It’s only a matter of timing, some of us have other duties than read blogs as they are posted, but yes you were right and so were the others to pick it up.
Luke says
blush
Jennifer Marohasy says
More from Yoland Hyland
Here’s a pertinent bit of info., relating to the video allegedly proving CO2 is rapidly absorbed in water.
I offer for your consideration the following, regarding the chemistry of burning paraffin.
Toward the bottom of the article we read these damning facts…
2 POINTS…
(1) – “A quick rise of water in the jar after the candle is extinguished is mainly due to a decrease in pressure as a result of a decrease in amount of air in the jar due to thermal expansion during the process of placing the jar on the candles . . .
(2) – The amount of CO2 dissolved in water is minimal in the 30-40 minutes during which experiment is conducted.” — [and so naturally the few seconds the video demo lasted couldn’t possibly be a demonstration of rapid CO2 dissolution in water.]
Also a factor, dealt with at the top of the article, is volume decrease in the confined gas after the candle goes out, which is due to the condensation of the water vapor produced in the reaction.
“The chemical aspect: oxygen O2 and paraffin Cn H2n+2 react. The burning produces water H2O and carbon dioxide CO2. For n=1 we balance the equation as follows: 2 O2 + C H 4 = C O 2 + 2 H 2 O
Because twice as much oxygen is burned than carbon dioxide released, the air volume decreases.”

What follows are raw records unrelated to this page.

First-principles data

Calculations on a (110)-oriented slab of SrCa4Mg (thickness ≈ 8 Å, indices referred to the ordered cell, La substituted for the outermost Ca) with HSE06 hybrid DFT yield a density of electronic states g(E) within roughly 0.2 eV on either side of the Fermi level of 1.032 states/eV per atom.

[r²SCAN] YAgSSe (Cmm2), neutral Y vacancy (next to 4 S and 2 Se), 32-atom cell: mean radial shift ⟨Δr⟩ of the defect's first neighbours (negative if inward) = 0.102 Å, max. displacement of host atoms = 0.292 Å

r2SCAN+rVV10 gives Ta2NiS4 (space group #164) a formation energy of -1.05 eV per atom.
r2SCAN meta-GGA gives K3TbCl6 (space group #14) a formation energy of -2.45 eV per atom.
r2SCAN meta-GGA predicts that Ag5Zn4In (space group #123) has a formation energy of -0.02 eV per atom.
HSE06 hybrid DFT predicts that CuGa2AsTe2 (space group #119) has a formation energy of -0.42 eV per atom.
r2SCAN meta-GGA gives Ta2Ni3S8 (space group Pbam) a formation energy of -0.87 eV per atom.
r2SCAN meta-GGA predicts that Hf3TiIn2C2 (space group #156) has a formation energy of -0.80 eV per atom.
r2SCANh gives LiTa3O8 (space group #15) a formation energy of -3.05 eV per atom.
r2SCAN meta-GGA gives La2Ni3 (space group #64) a formation energy of -0.27 eV per atom.
r2SCAN meta-GGA gives La7Pd3 (space group #186) a formation energy of -0.54 eV per atom.
r2SCAN meta-GGA predicts that delta′-strontium metasilicate has a formation energy of -3.25 eV per atom. In experiments on SrSiO3 (C2/c), the formation enthalpy is -1633.9 kJ/mol (298 K).
r2SCAN meta-GGA predicts that Ba2CaBi2 (space group #62) has a formation energy of -1.07 eV per atom.
r2SCAN meta-GGA gives SrAgGe2 (space group #62) a formation energy of -0.43 eV per atom.
r2SCAN meta-GGA gives AgMg2InSe4 (space group #8) a formation energy of -0.98 eV per atom.
r2SCAN+rVV10 gives ordered Mg0.25Cd0.75S (space group #215) a formation energy of -1.00 eV per atom.
r2SCAN meta-GGA predicts that ordered Hg0.2Cd0.8Te (space group #160) has a formation energy of -0.49 eV per atom.
r2SCAN meta-GGA predicts that La2SbO (space group P4/nmm) has a formation energy of -2.34 eV per atom.
r2SCAN meta-GGA predicts that Hf4ZrN5 (space group I4/m) has a formation energy of -1.90 eV per atom.
r2SCAN meta-GGA predicts that BaGaGe (space group P63/mmc) has a formation energy of -0.65 eV per atom.
r2SCAN meta-GGA predicts that Sc5AsSe5 (space group #12) has a formation energy of -1.89 eV per atom.
r2SCAN meta-GGA predicts that Sr2Mg2Cd15 (space group R-3m) has a formation energy of -0.19 eV per atom.
r2SCAN meta-GGA predicts that β-nickel monoaluminide has a formation energy of -0.68 eV per atom. In the lab, it shows a formation enthalpy of -118.5 kJ/mol (β).
r2SCANh gives orthorhombic lanthanum rhodate a formation energy of -2.44 eV per atom.
HSE06 hybrid DFT predicts that Sc3MoN4 (space group #217) has a formation energy of -1.70 eV per atom.
r2SCAN meta-GGA gives Y3IrO6 (space group R-3) a formation energy of -3.05 eV per atom.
DFT results

At the r2SCAN+D4 level, SrCdZnAs2 (space group P3m1) shows a minimum optical phonon frequency ω_min at the Γ point (imaginary modes negative) of 62.94 cm⁻¹.
At the GGA-PBEsol level, trigonal As2 Au1 Ba1 In1 (space group P3m1) (under uniaxial strain of +3% in the [0001] direction) shows a minimum optical phonon frequency ω_min at the Γ point (imaginary modes negative) of 38.54 cm⁻¹.
According to GGA-PBE, La2YAlO6 (space group P3m1) has a minimum optical phonon frequency ω_min at the Γ point (imaginary modes negative) of -158.5 cm⁻¹, an orientationally averaged electronic relative permittivity ε_r,∞ of 4.733, a directionally averaged long-wavelength refractive index of 2.175 and a refractive index difference n_e − n_o of -0.101.
At the GGA-PBE level, AlTaO4 (space group Cmmm) shows a minimum optical phonon frequency ω_min at the Γ point (imaginary modes negative) of 94.35 cm⁻¹, an orientationally averaged electronic relative permittivity ε_r,∞ of 4.656 and a directionally averaged long-wavelength refractive index of 2.158.
According to PET-OMat-S+D3(BJ) (machine-learned potential), trigonal ordered Ga0.5Al0.5N (space group P3m1) (under uniaxial strain of +1% in the [1-100] direction) has a minimum optical phonon frequency ω_min at the Γ point (imaginary modes negative) of 181.6 cm⁻¹.
According to GGA-PBE, tetragonal ordered Hg0.5Zn0.5Te (space group P-4m2) has a minimum optical phonon frequency ω_min at the Γ point (imaginary modes negative) of 29.65 cm⁻¹.
According to MACE-MPA-0 (machine-learned potential), Rh2CoPtAl4 (space group Cmmm) has a minimum optical phonon frequency ω_min at the Γ point (imaginary modes negative) of 92.58 cm⁻¹.
According to PET-OMat-S (machine-learned potential), trigonal ordered In0.5Al0.5N (space group P3m1) (under uniaxial strain of +2% in the [0001] direction) has a minimum optical phonon frequency ω_min at the Γ point (imaginary modes negative) of 145.0 cm⁻¹.
At the CHGNet 0.3.0 (machine-learned potential) level, indium arsenide (biaxially strained by -1.2% in the (111) plane) shows a minimum optical phonon frequency ω_min at the Γ point (imaginary modes negative) of 120.6 cm⁻¹.
According to PET-OMat-S (machine-learned potential), tetragonal Fe1 Ru1 Si2 Y2 (space group P-4m2) has a minimum optical phonon frequency ω_min at the Γ point (imaginary modes negative) of 121.6 cm⁻¹.
At the DFT-LDA level, tetragonal ordered PbZr0.5Ti0.5O2S (space group I4mm) shows a minimum optical phonon frequency ω_min at the Γ point (imaginary modes negative) of 68.69 cm⁻¹ and an orientationally averaged electronic relative permittivity ε_r,∞ of 8.213.
At the MACE-MPA-0 (machine-learned potential) level, LiFe2CuO6 (space group R32) (remark: not the ground state) shows a minimum optical phonon frequency ω_min at the Γ point (imaginary modes negative) of -224.0 cm⁻¹.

First-principles data

TiIr (Cmcm), (010) surface, 12.2 Å film
functional: HSE06
WF: 4.5 eV

Sc2Ni2Si (C2/c), (0 1 0) surface plane, 5.0 Å thin film
functional: vdW-DF3-opt2
WF: 3.9 eV

TaSe2 (Cmce), sheet, 3 layers
functional: TM
WF: 5.5 eV
observed: TaSe2 (P63/mmc): work function 5.5 eV (film, 4 layers, in-situ ultraviolet photoemission)

FeCo5Ni12 (Cmmm), (1 0 0) surface plane, 10.4 Å thin film
functional: HSE06
WF: 4.4 eV

Co3Zn (P4/mmm), (110) surface, 7.1 Å film
functional: LDA
WF: 4.9 eV

Ba2Ag3In6 (P-62m), (10-10) surface plane, 22.3 Å thin film
functional: HISS
WF: 3.1 eV

TaWMoSe6 (Cm), sheet, 2 layers
functional: r2SCAN-L
WF: 5.3 eV

Hf4NbC2N3 (Cm), (0 1 0) surface plane, 6.8 Å thin film
functional: r2SCAN
WF: 2.5 eV

aluminum sulfide (Al2S3), substitutional Sn impurity at the Al site (6-fold site) in a sheet, substitution level 1/8
functional: LDA
remark: doubtful
WF: 5.2 eV

Sc2In3 (P4/m), (1 0 0) surface plane, 3.5 Å thin film
functional: PBEsol
WF: 3.9 eV

Ti4Co (I4/m), (1 0 0) surface plane, 7.0 Å thin film
functional: LDA
WF: 3.6 eV

CaCo2Si2N (I4/mmm), (1 0 0) surface plane, 3.7 Å thin film
functional: PBEsol
WF: 4.2 eV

Crystal  Symmetry  System  Functional  Computed minimum direct energy gap [eV]  experimental value
ZrGeO4  Cmmm  -2.25% uniaxial strain along [100], other dimensions held  r2SCAN  2.104  -
InS  No. 58  -  r2SCAN  2.118  smallest direct gap 2.58 eV (orthorhombic, single crystal, 10 K, optical absorption)
ScBiSbInO$_6$  No. 146  at a pressure of 6 GPa  HSE06  3.954  -
ordered CsAuSe$_{1.5}$S$_{0.5}$  No. 38  -  PBEsol  1.204  -
Be3Zn3S4Te2  P3m1  -  r²SCANh  2.437  -
B$_7$NAs$_6$  No. 146  -  GFN1-xTB (tight binding)  2.494  -
ScGaAl2N4  P2/m  on the lattice of ScInAl2N4  mBJ  2.757  -
ordered AuSn$_{0.5}$Ge$_{0.5}$Br$_3$  No. 148  -  SCAN+rVV10  1.345  -
Ga2Al3N5  R3m  -3.6% biaxial strain in the (0001) plane, other dimensions held  HLE17  3.741  Al0.6Ga0.4N (alloy, wurtzite, P63mc): band gap 4.72 eV (film, 295 K, optical transmission)
ordered Sc$_{0.5}$In$_{0.25}$Ga$_{0.25}$N  No. 160  uniaxial ε_[0001] = +2.4%, ε$_⊥$ = 0  HSE06  2.508  -
Na$_4$CuNCl$_2$  No. 71  -  HSE12s  2.680  -
TiPtSi  F-43m  at 2 GPa  WC  1.783  -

Computed values

Rb2HgGeSe4 (space group I-42m, no. 121) | r²SCAN | volume: 30.2 Å3/atom
Rh3Mg2In (space group P4/mmm, no. 123) | MS-PBEl | DOS near E_F (about ±0.2 eV): 0.389 states/eV per atom
Sc3Al3PNO6 (space group Cm, no. 8) | WC (remark: doubtful: it includes the strain energy of another functional's geometry) | formation energy: -2.55 eV per atom
MgZnO2 (space group I41/amd, no. 141) | r²SCAN | cell length a: 4.228 angstrom | c-axis length: 8.517 angstrom | density ρ: 5.309 g/cm^3 | average nearest-neighbour interatomic distance: 2.096 angstrom | minimum first-shell distance around O: 2.090 angstrom | longest O bond length in the first coordination shell: 2.169 angstrom
La3YSb2Se2 (space group Pm, no. 6) | PET-OMat-S (machine-learned potential) | formation energy: -1.59 eV per atom
Y2CS (space group R-3m) | HISS | volume: 18.9 Å3/atom
SnSi3O8 (space group P-4, no. 81) | HSE | calculated minimum direct energy gap: 5.907 eV
M-yttrium tantalate (space group C2/c, no. 15), [100] axis strained uniaxially by +2% | HSE06+BSE | lowest direct exciton binding energy: 0.844 eV | E_opt (first bright exciton): 5.474 eV | n_BSE(589 nm): 2.154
{"formula": "SrTa2O6", "sg": "P4/mmm, tetragonal", "case": "temperature: 1600", "xc": "PET-MAD", "mean α_L (300–1600 K) from uMLIP molecular dynamics [ppm/K]": 5.7, "α_max − α_min among the a, b and c axes (300 K to 1600 K, uMLIP-MD) [ppm/K]": 5.5}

So, not only does the candle flame cause some air to be heated, and so blown out as the glass is put on to cover it, but as the candle burns under the glass, potentially converting twice as much oxygen to water as to CO2, the volume of gas under the glass will be less when cooled after the candle goes out, and the volume will rise.

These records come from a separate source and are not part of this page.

DFT results

TiW (Cmmm), +3% [010] uniaxial strain
functional: EAM (force field)
remark: without LO-TO splitting
ω<sub>max</sub>(Γ): 282 cm^-1

Ir<sub>4</sub>PtNi<sub>2</sub>Al (R-3m)
functional: PET-OMat-S (machine-learned potential)
remark: without LO-TO splitting
ω<sub>max</sub>(Γ): 408 cm^-1

Ca<sub>4</sub>SnAs (I4mm)
functional: MACE-MPA-0 (machine-learned potential)
remark: without LO-TO splitting
ω<sub>max</sub>(Γ): 212 cm^-1

SnSi<sub>3</sub> (P-4m2), +2.25% [110] uniaxial strain
functional: GFN1-xTB (tight binding)
remark: without LO-TO splitting
ω<sub>max</sub>(Γ): 450 cm^-1

SnSi<sub>5</sub>C<sub>6</sub> (P3m1)
functional: PET-MAD-S 1.6 (machine-learned potential)
remark: without LO-TO splitting
ω<sub>max</sub>(Γ): 924 cm^-1

SnSiO4 (Pnc2)
functional: GGA-PBEsol
remark: without LO-TO splitting
ω<sub>max</sub>(Γ): 803 cm^-1

NbRu2IrO8 (Cmm2)
functional: PET-OMat-S (machine-learned potential)
remark: without LO-TO splitting
ω<sub>max</sub>(Γ): 732 cm^-1

MgYAuPb (F-43m), -1% biaxial strain parallel to (001)
functional: SevenNet-0 (machine-learned potential)
remark: without LO-TO splitting
ω<sub>max</sub>(Γ): 174 cm^-1

ZnSiN2 (P3m1)
functional: MACE-MPA-0 (machine-learned potential)
remark: without LO-TO splitting
ω<sub>max</sub>(Γ): 963 cm^-1

manganese(II) iodide, 2D slab
functional: MACE-MPA-0 (machine-learned potential)
remark: not the ground state; without LO-TO splitting
ω<sub>max</sub>(Γ): 185 cm^-1

ScPb2BiS6 (Fm-3m)
functional: PET-OMAD-S (machine-learned potential)
remark: without LO-TO splitting
ω<sub>max</sub>(Γ): 389 cm^-1

zirconium nitride (P6<sub>3</sub>/mmc)
functional: DFT-LDA
remark: without LO-TO splitting
ω<sub>max</sub>(Γ): 474 cm^-1

Fe<sub>2</sub>Co<sub>2</sub>PdNi (P4/mmm)
functional: EAM (force field)
remark: without LO-TO splitting
ω<sub>max</sub>(Γ): 276 cm^-1

B2Se3 (R-3c)
functional: r2SCAN+rVV10
remark: without LO-TO splitting
ω<sub>max</sub>(Γ): 768 cm^-1

KNaH2S2 (Pm), -1.5% biaxial strain in the (001) plane
functional: GGA-PBE
remark: without LO-TO splitting
ω<sub>max</sub>(Γ): 2570 cm^-1

Li<sub>2</sub>TaSbO<sub>6</sub> (R3)
functional: CHGNet 0.3.0+D3(BJ) (machine-learned potential)
remark: without LO-TO splitting
ω<sub>max</sub>(Γ): 680 cm^-1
1. WV3O8 in P2/m, +1.2% shear strain between [010] and [001]: DFT (PBEsol) magnetic moment per atom 0.3 μB per atom
2. Zr3CP in Cmcm: PET-OMAD-S (machine-learned potential) mean atomic volume 16 Å^3/atom
3. Na2O in P63/mmc: r²SCAN+rVV10 (remark: doubtful: it includes the strain energy of another functional's geometry) relative total energy (R-3m phase taken as zero) 98.58 meV/atom
4. trigonal Ti₃Pt₂NiGe₃ in P3m1: r²SCAN-L hole effective mass m_h* harmonically averaged over directions 0.812 m_e
5. RbK2Cu3As2 in R-3m: hybrid DFT (HSE06) unit cell dimension a 5.888 Å, c-axis length 20.75 Å, density 4.031 g/cc, mean distance to the closest neighbouring atom 2.792 Å
6. trigonal Ti₆Y₂N in P-3m1: DFT (PBEsol) min. optical phonon freq. at Γ (imag. as negative) 106.6 cm-1
7. Ti3MoAl2 in P4/mmm: PET-OMat-S (machine-learned potential) mean atomic volume 16 Å^3/atom
8. In3AlP3As in P3m1, -0.75% biaxial strain in the (0001) plane: hybrid DFT (HSE06) m_e* 0.11 m_e
9. tetragonal Ti₂RuNi₂Si₅ in I4mm, I4mm order with 56% unlike pairs: SevenNet-l3i5 (machine-learned potential) (remark: doubtful: it relaxed to a cell whose proportions differ from the given one's by over 8%) relative energy E_rel (reference: P4/mmm ordering) 39.88 meV/atom
10. rhombohedral SrPb₂Sb₂ in R-3m: MACE-MPA-0 (machine-learned potential) (remark: without LO-TO splitting) highest Γ-point phonon frequency 128 cm-1
11. orthorhombic Cd₂MgSbBi in Cmc2₁: MACE-MPA-0 (machine-learned potential) min. optical phonon freq. at Γ (imag. as negative) 14.23 cm-1
12. tetragonal Ta₄MoIr₃ in I4/mmm, on the lattice of Zr4MoIr3: r²SCAN+SOC (remark: doubtful: a control may not isolate what it is meant to, or may not be quite as described) DOS within ~0.2 eV of E_F 1.040 states/eV per atom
Calculated properties

## octafluorocyclobutane adsorbed on bare anatase TiO2(101), non-dissociative adsorption, θ = 0.86 nm⁻²
r2SCAN+rVV10 results
Q_Bader(adsorbate), net: -0.01 e
adsorption-induced vacuum level shift: -0.20 eV

## amorphous In-Ga-Zn oxide (In:Ga:Zn = 4:2:3), O atom (bonded to 2 In, 1 Ga and 1 Zn; to 2 In and 1 Zn without the defect; 2.49 Å from the defect) at interstitial H (charge -1; as H on metal; nearest metals In at 1.8 Å, In at 2.1 Å, Zn at 2.5 Å, Ga at 2.5 Å and Zn at 3.2 Å)
LAK on r2SCAN geometries results
remark: such values missed their lab check; a learned potential made the glass; usually not the lowest form at this charge
C_Q(¹⁷O): -1.87 MHz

DFT results

PET-OMat-S+D3(BJ) (machine-learned potential) run on MoW3S4Se4, sheet (remark: doubtful: the cell and its end members may not have kept one structure) finished: energy of mixing from WSSe and MoSSe as such sheets = -0.027 meV/atom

r²SCAN with HSE06 band edges gives an O-for-C substitution in 4H-carborundum (2b site, CN = 4 (Si), d_avg = 1.88 Å) (remark: a further charge may be stable) a maximum stable charge state, q_max of 2 e and a lowest stable charge state of 0.00 e.
hybrid DFT (HSE06) predicts that F in an interstitial position in indium monophosphide (remark: a lower state may be missing; this method missed its lab check) has a maximum stable charge state, q_max of 1 e and a lowest stable charge state of -1 e.
hybrid DFT (HSE06) gives a vanadium-for-Zn substitution in zinc monoxide (remark: a further charge may be stable; this method missed its lab check) a maximum stable charge state, q_max of 3 e and a lowest stable charge state of 0.00 e.
DD-RSH-CAM gives a Hf-for-Ta substitution in ferroelectric lithium metatantalate (remark: a further charge may be stable; this method missed its lab check) a maximum stable charge state, q_max of 3 e and a lowest stable charge state of -1 e.
hybrid DFT (HSE06) gives a Cr-for-La substitution in A-type lanthanum sesquioxide (remark: this method missed its lab check) a maximum stable charge state, q_max of 3 e and a lowest stable charge state of -3 e.
hybrid DFT (HSE06) gives a La-for-Ge substitution in zinc-blende Ge₀.₅Si₀.₅ (F4̄3m) (remark: not checked against measurements) a maximum stable charge state, q_max of 1 e and a lowest stable charge state of -1 e.
r²SCAN with HSE06 band edges predicts that an As-for-Pb substitution in rhombohedral lead zirconate titanate 50/50 (R3m) (lattice site of multiplicity 3 and Wyckoff letter a, bonded to 9 O, bond lengths averaging 2.77 Å) (remark: a further charge may be stable; this method missed its lab check) has a maximum stable charge state, q_max of 3 e and a lowest stable charge state of 1 e.
dielectric-dependent range-separated hybrid r²SCAN predicts that Se on In's site in free-standing monolayer InSe has a highest thermodynamically stable charge state of 1 e and a most negative stable charge state of -1 e.
DD-RSH-CAM gives a Hf-for-Ge substitution in cristobalite-like germanium(IV) selenide (I4̄2d) (remark: a charge may not be stable; a further charge may be stable) a maximum stable charge state, q_max of 2 e.
hybrid DFT (HSE06) predicts that Mo in an interstitial position in monoclinic ordered Sc₀.₁₂₅Al₀.₈₇₅N (Cm) (chemically ordered alloy) (remark: a lower state may be missing; a further charge may be stable; this method missed its lab check) has a maximum stable charge state, q_max of 5 e and a lowest stable charge state of 0.00 e.
hybrid DFT (HSE06) gives F in an interstitial position in cubic ordered In₀.₇₅Al₀.₂₅As (P4̄3m) (chemically ordered alloy) (remark: a lower state may be missing; this method missed its lab check) a maximum stable charge state, q_max of 1 e and a lowest stable charge state of -1 e.
r²SCAN+rVV10 with HSE06 band edges predicts that a Sb-for-Te substitution in monoclinic diarsenic tritelluride (4i Wyckoff site, 3 As neighbours, mean distance 2.82 Å) (remark: a charge may not be stable; a further charge may be stable; this method missed its lab check) has a maximum stable charge state, q_max of 1 e and a lowest stable charge state of -1 e.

It’s not due to CO2 absorption by water at all.
Just thought you would like to know.
(Don’t feel bad, you weren’t the only one fooled by that trick.)
Cheers
Sean says
Just a comment about the Mg vs. Ca in sea water. There is in fact 3-5x more Mg in sea water than Ca. However, Calcium Carbonate is 50x less soluble than than Magnesium Carbonate so its no longer a big factor in sequestering CO2. One other thing, the amout of Calcium ions is 3x higher than bi-carbonate ions so there is plenty of Ca to tie up CO2. One other thing, this web site has some interesting information on the make up of ocean water: http://www.seafriends.org.nz/oceano/seawater.htm#gases
Eli Rabett says
FWIW Henry’s Law does not apply for CO2 esp in sea water because there is a complex equilibrium involving multiple species. Henry’s law applies to the solubility of molecular gases which do not chemically change.
chris price says
This is a chemical reaction of a caustic solution.
This is not neutral ph water.
Sea water is not caustic, it too is near neutral ph.
It does not show the absorption of co2 in sea water.